Progress is also part of my public image, and is an important concept in the dominant culture. Progress drives society forward and it is assumed that both the individual within the society, and the society, and indeed, the world, must constantly aim towards progress. As an educator also, progress is an important concept and one of the goals of education. Thus, according to Grace (2011), “liberal adult education is focused on the progress of the individual who uses different perspectives to analyze social and personal location as the first step in building new knowledges and understandings” (p. 42). Even though progress is not always beneficial for the environment, and for the culture, human beings have the capacity and should balance progress with the preservation of our environment and our culture. We should, therefore, take what is best from both concepts: from Native Americans and other culture, we should learn to maintain traditions and to preserve our heritage, but in the same time, we should strive towards personal progress. Once, I asked my father why he wanted to move from Spain to the United States, and he answered that people constantly try to improve their lives and to ‘make things better’ for themselves and for their families. My parents’ desire to progress therefore is what allowed me to be in America today, and from them, I learnt what progress meant.

How I See the World

Material comfort is also one of the goals that drove my parents to leave their country and move to the United States. Material comfort is a major value in most western societies and living a comfortable life is what makes people feel ‘rewarded’ for being productive in the society. Once, my father gathered all children, and asked us, “Do you want to be able to afford everything you see in the show window, or you want to spend your life worrying about money?” We all answered that we want to have a good life, and this question haunted me and pushed me forward. Material comfort is therefore one value of the dominant culture that I value.

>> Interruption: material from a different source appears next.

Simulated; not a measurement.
{"formula": "Y2GeO5", "space_group": "P2_1/c", "property": "large polarons", "method": {"name": "r²SCAN, by Fröhlich's model and Feynman's solution of it, from the band masses, the Born charges and the vibrations at Γ", "program": "dft", "known_error": "In our tests on six simple semiconductors and halides, the electrons' coupling lay within 20% of the value that follows from measurements in five (listed by Devreese, arXiv:cond-mat/0004497) and was half of it in CuCl (whose measured phonon we took from memory), and holes, edges of d or f bands and compounds of Pb, Bi or Po weren't tested."}, "notes": ["Masses are in electron masses, at the polar phonons' energy from each band edge, and α is the Fröhlich coupling. The model leaves out short-range forces, which can trap a carrier whatever its α.", "Here k is in the reciprocal vectors of the cell that is given.", "The remaining notes are on the crystal's structure and ground state.", "The gap in r²SCAN is typically 20 to 30% too narrow, by our tests."], "values": {"electron_frohlich_coupling": 2.02, "electron_polaron_binding_meV": 137, "electron_polaron_mass_m_e": 0.74, "hole_frohlich_coupling": 6.58, "hole_polaron_binding_meV": null, "hole_polaron_mass_m_e": null, "mean_longitudinal_polar_phonon_meV": 66}, "structure": {"cell": {"a": 9.33, "b": 6.914, "c": 6.77, "beta": 99.67}, "sites": [["Y", "4e", 0.0303, 0.1193, 0.2299], ["Y", "4e", 0.3496, 0.142, 0.9911], ["Ge", "4e", 0.2993, 0.6009, 0.9911], ["O", "4e", 0.105, 0.1206, 0.918], ["O", "4e", 0.1092, 0.6462, 0.9743], ["O", "4e", 0.2817, 0.0673, 0.2877], ["O", "4e", 0.3617, 0.0717, 0.6724], ["O", "4e", 0.4017, 0.691, 0.4921]], "relaxed_in": "r²SCAN", "starting_structure": "a calculated one from the Alexandria database"}, "ground_state": {"method": "r²SCAN", "program": "dft", "energy_above_hull_meV_per_atom": 0, "magnetic_order": "none"}, "notes_on_the_results": {"notes": ["ε∞ is 3.59 and ε₀ is 11.9, and 1/ε∞ − 1/ε₀, as a mean over directions, is 0.194. The longitudinal polar modes that screen most lie between 36 and 104 meV.", "Electrons, at Γ: the conductivity mass is 0.50, and α uses ⟨√m⟩² = 0.50. Summed over the polar modes, α is 2.02, and with a mean phonon of 66 meV the length √(ħ/2mω) is 10.7 Å. The polaron is bound by 137 meV, and its mass is 0.74.", "Holes, at a point near k = (0.11, 0.42, −0.02): the conductivity mass is 3.5, and α uses ⟨√m⟩² = 5.4, over 2 bands. Summed over the polar modes, α is 6.58, and with a mean phonon of 66 meV the length √(ħ/2mω) is 3.3 Å. The polaron is bound by 496 meV, and its mass is 440. With the band's anisotropy, the coupling is taken to add to the polaron's mass as α = 10.19 would in a round band. The bands' mixing, which is left out, would make the polaron heavier. By direction and band, the masses run from about 1.5 to 51 or more, so one mass stands for them only roughly. The polaron's binding and mass count as no value, since so strongly coupled a carrier may well trap itself and hop, which a large polaron's model doesn't describe. At Γ the valence bands are within 0.03 eV of this edge, which a parabola with that conductivity mass wouldn't be, so the holes' values are rough."]}, "run_times": {"this_property": ["r²SCAN DFPT Γ-point phonons, permittivity and Born charges with their ground state (32 atoms, 24 k-points, further k-points of its own for the field's response): 94 s on 16 vCPUs (AMD EPYC).", "r²SCAN single point with band energies, 2 runs (32 atoms, 24 k-points): 28 s (bands at 105 k-points) and 66 s (bands at 393 k-points) on 16 vCPUs (AMD EPYC).", "r²SCAN single point with band energies (32 atoms, 24 k-points, bands at 1 k-point): 16 s on 4 vCPUs (AMD EPYC).", "Together these used 51 vCPU-minutes."]}}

Freedom is another fundamental value that is inherently American. Americans believe in freedom more than anything else, but, as an officer, as an educator and as a parent, I know that freedom is sometimes dangerous. In Horton & Frieire (1990), the idea of freedom is linked to that of authority, because, “we need limits, and in experiencing the need for limits, we are also experiencing the respect for freedom and the need for exercising authority” (p. 142). Therefore, freedom is not to be assumed, but has to be respected as a valuable and important notion. It implies so much danger that, even though it is one of the principles of the American society, no one is ever entirely free and, as you assume more responsibilities in the society and at home, you are less free, and more responsible with limiting the freedom of others.

Along with freedom, individualism is yet another important value of the American society. Unlike societies in which the ‘group’ is more important, in the U.S.A, each person has to fight for himself, and has to make it on his own. This is contradictory to the Spanish culture, which emphasizes more on the relationships between individuals, and in which helping each other as a group is very important. Instead, the American society is a very competitive environment, in which the individual is always alone. This was easy for me to adapt to in the education system, and later in the work environment, but for my parents, it was much harder. I believe that this environment promotes economic progress and that it encourages individuals to overcome their disabilities and their weakness.

However, there are spaces in which I see the world as Spanish rather than as an American. As compared to the average American, I am much more religious and this is all due to my Catholic education. I believe that science does not have all the answers, and that there are limits as to what we are allowed to do with science. For me, the Earth is sacred and we should strive to maintain it in a good shape, instead of modifying nature to fit our needs. Science is not always the best option, and in my commitment to nature, I try to buy natural food products for myself and my family.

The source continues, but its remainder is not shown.